Results of Operations

Nine Months Ended March 31, 2004 Compared to Nine months Ended March 31, 2003

     Revenues. Revenues for the nine months ended March 31, 2004 (“Interim 2004”) were $116.8 million; a decrease of $1.7 million or 1.4% compared to the nine months ended March 31, 2003 (“Interim 2003”). The decrease in revenues in Interim 2004 were primarily a result of an increase of $2.9 million or 9.1% in Contract Services, offset by a $4.6 million or 5.3% decrease in Operated Equipment Rental Services. The decrease in total revenues is attributable to a continuing weakness in the non-residential construction market and uncertainty in government spending.

     Gross Profit. Gross profit totaled $26.2 million in Interim 2004, an increase of $2.0 million or 8.3% from Interim 2003. Gross profit as a percentage of revenues increased from 20.4% in Interim 2003 to 22.4% in Interim 2004. The increase in gross profit from Interim 2003 to Interim 2004 is primarily attributable to significant profits from a major project and the successful settlement of an outstanding claim.

     General and Administrative Expenses. General and administrative expenses were $21.7 million in Interim 2004 compared to $20.6 million in Interim 2003. As a percent of revenues, general and administrative expenses were 18.6% in Interim 2004 compared to 17.4% in Interim 2003. The increase in general and administrative expenses of $1.1 million in Interim 2004 is primarily attributable to an increase of $1.3 million in incentive compensation and $0.3 million in outside professional service, partially offset by decreases of $0.4 million in salary and associated taxes, $0.3 million in depreciation, and $0.1 million in communication expense.

     Interest Expense. Interest expense was $10.4 million in Interim 2004 and $10.6 million in Interim 2003. Although interest expenses attributable to borrowings diminished in 2004, this was partially offset by higher letter of credit expenses.

     Other Income. Other income increased by $0.8 million from Interim 2003 to Interim 2004. This increase is primarily attributable to the sale of an FCC license that was no longer used by the Company.

     Income Tax Benefit. The Company recorded an income tax benefit of $1.7 million, or 37.5% of loss before income taxes in Interim 2004, compared to an income tax benefit of $2.1 million, or 36% of loss before income taxes in Interim 2003.

     Three months Ended March 31, 2004 Compared to Three months Ended March 31, 2003

     Revenues. Revenues for the three months ended March 31, 2004 (“Interim 2004”) were $31.4 million, an increase of $1.5 million or 5.1% over the three months ended March 31, 2003 (“Interim 2003”). Revenue from contract services increased by $1.6 million or 23.4% in Interim 2004 while operated equipment rental services revenues were flat from year to year. The increase in revenues is attributable to higher contract revenues in the Southwest region.

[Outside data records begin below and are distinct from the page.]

Simulation summary

Crystal & Space group & Case & Method & Remark & Maximum zone-center phonon frequency (no LO-TO splitting) [cm^-1] & expt. \\
\hline
trigonal CaZn₂P₂ & P3̄m1 & -3% uniaxial strain along [0001] & DFT (PBEsol) & without LO-TO splitting & 309 & - \\
rhombohedral InBNP & R3m & - & DFT (PBE) & without LO-TO splitting & 933 & - \\
rhombohedral PbSnSeTe & R3m & - & DFT (PBEsol) & without LO-TO splitting & 122 & - \\
tetragonal SMoO₆ & P4/mbm & - & PET-OMat-S (machine-learned potential) & without LO-TO splitting & 967 & - \\
rhombohedral ZnTiSb₂ & R3m & - & PET-OMAD-S (machine-learned potential) & without LO-TO splitting & 257 & - \\
tetragonal HfZrO₄ (HZO) & P4̄m2 & +2.4% uniaxial strain along [001] & DFT (PBEsol) & without LO-TO splitting & 660 & - \\
cubic Ru₂GeSi & Fm3̄m & - & DFT (r2SCAN) & without LO-TO splitting & 271 & - \\
tetragonal TiO₂ (titanium dioxide) & P4₂/nmc & on the lattice of ZrO2 & rigid-ion Morse (force field) & without LO-TO splitting & 835 & unstrained TiO2 (P42/mnm): highest zone-centre phonon 828 cm⁻¹ (300 K, polarised Raman) \\
alpha-tin & Fd3̄m & - & LAK & without LO-TO splitting & 168 & Sn (diamond cubic (alpha-Sn), Fd-3m): highest zone-centre phonon 198 cm⁻¹ (film, 300 K, Raman spectroscopy) \\
tetragonal Ge (germanium) & I4/mmm & - & DFT (PBE) & without LO-TO splitting & 279 & Ge (Fd-3m): highest zone-centre phonon 301 cm⁻¹ (Raman spectroscopy) \\
rhombohedral LiNbO₃ (lithium niobate) & R3m & - & PET-MAD-S 1.6 (machine-learned potential) & without LO-TO splitting & 708 & LiNbO3 (R-3): highest zone-centre phonon 738 cm⁻¹ (powder, Raman scattering) \\
trigonal TlIn₂P₃ & P3m1 & +3% uniaxial strain along [1-100] & DFT (PBEsol) & without LO-TO splitting & 318 & - \\
orthorhombic NiCu₂Al & Cmmm & - & EAM (force field) & doubtful: it relaxed to a cell whose proportions differ from the given one's by over 8%; without LO-TO splitting & 324 & - \\
trigonal FeNiO₂ & P3m1 & - & SevenNet-0 (machine-learned potential) & without LO-TO splitting & 503 & - \\
tetragonal HfTiO₄ (hafnium titanate) & I4̄m2 & +2.4% biaxial strain in the (001) plane & DFT (LDA) & without LO-TO splitting & 644 & - \\
zinc-blende gallium phosphide & - & -3% biaxial strain in the (001) plane & DFT (PBE) & without LO-TO splitting & 360 & unstrained GaP (zinc blende, F-43m): highest zone-centre phonon 367 cm⁻¹ (Raman spectroscopy) \\
orthorhombic Ga₄PAs₃ & Amm2 & on the lattice of In4PAs3 & GFN1-xTB (tight binding) & without LO-TO splitting & 225 & - \\
cubic IrSi (iridium monosilicide) & P2₁3 & - & SevenNet-0 (machine-learned potential) & without LO-TO splitting & 281 & - \\
monoclinic ZrSc₅N₆ & C2/m & - & PET-OMat-S (machine-learned potential) & without LO-TO splitting & 613 & - \\
rock-salt hafnium nitride & Fm3̄m & - & DFT (PBE) & without LO-TO splitting & 490 & - \\
tetragonal YIn₂AlN₄ & I4̄m2 & - & PET-OMAD-S (machine-learned potential) & without LO-TO splitting & 569 & - \\
monoclinic PtPd₂TiSi₄ & Pm & - & SevenNet-l3i5 (machine-learned potential) & doubtful: it relaxed to a cell whose proportions differ from the given one's by over 8%; without LO-TO splitting & 380 & - \\
NaBi & P4/mmm & - & DFT (PBEsol) & without LO-TO splitting & 161 & - \\
monoclinic SnGe₂N₄ & Pm & - & MACE-MPA-0 (machine-learned potential) & without LO-TO splitting & 806 & - \\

     Gross Profit. Gross profit totaled $5.2 million in Interim 2004, an increase of $0.8 million or 17.4% from Interim 2003. Gross profit as a percentage of revenues increased to 16.6% in Interim 2004 from 14.9% in Interim 2003. The increase in gross profit is primarily attributable to significant profits from a major project.

     General and Administrative Expenses. General and administrative expenses were $7.3 million in Interim 2004 compared to $6.6 million in Interim 2003, an increase of $0.7 million or 10.0%. As a percent of revenues, general and administrative expenses were 23.2% in Interim 2004 compared to 22.2% in Interim 2003. The increase in general and administrative expenses is primarily attributable to increases of $0.3 million in accounting and legal expenses, $0.2 million in bad debt expense, and $0.3 million in rent expense, partial offset by a $0.1 million decrease in incentive compensation.

     Interest Expense. Interest expense was $3.3 million in Interim 2004 compared to $3.4 million in Interim 2003. The lower interest expenses is attributable to lower borrowings in Interim 2004, partially offset by higher letter of credit expenses.

     Income Tax Benefit. The Company had income tax benefit of $2.1 million in Interim 2004 or 38% of loss before taxes compared to an income tax benefit of $1.9 million, or 36.0% of loss before income taxes in Interim 2003.

Liquidity and Capital Resources

     It is anticipated that the Company’s principal uses of liquidity will be to fund working capital, meet debt service requirements and finance the Company’s strategy of pursuing strategic acquisitions and expanding through internal growth. The Company’s principal sources of liquidity are expected to be cash flow from operations and borrowings under the New Credit facility (“The New Credit”). The New Credit is a $50 million, three year asset based borrowing facility, consisting of a revolving credit facility (“New Revolver”) of up to $50 million with a $25 million sub-facility for letters of credit. Availability under the revolver portion of The New Credit is limited to a borrowing base consisting of (i) up to 85% of the net amount of the Company’s eligible trade accounts receivable, (ii) up to the lesser of (a) 100% of the net book value of the Company’s eligible inventory and eligible equipment or (b) 85% of the appraised net orderly liquidation value of the Company’s eligible inventory and equipment, and (iii) up to 50% of the appraised forced liquidation value of the Company’s owned real estate.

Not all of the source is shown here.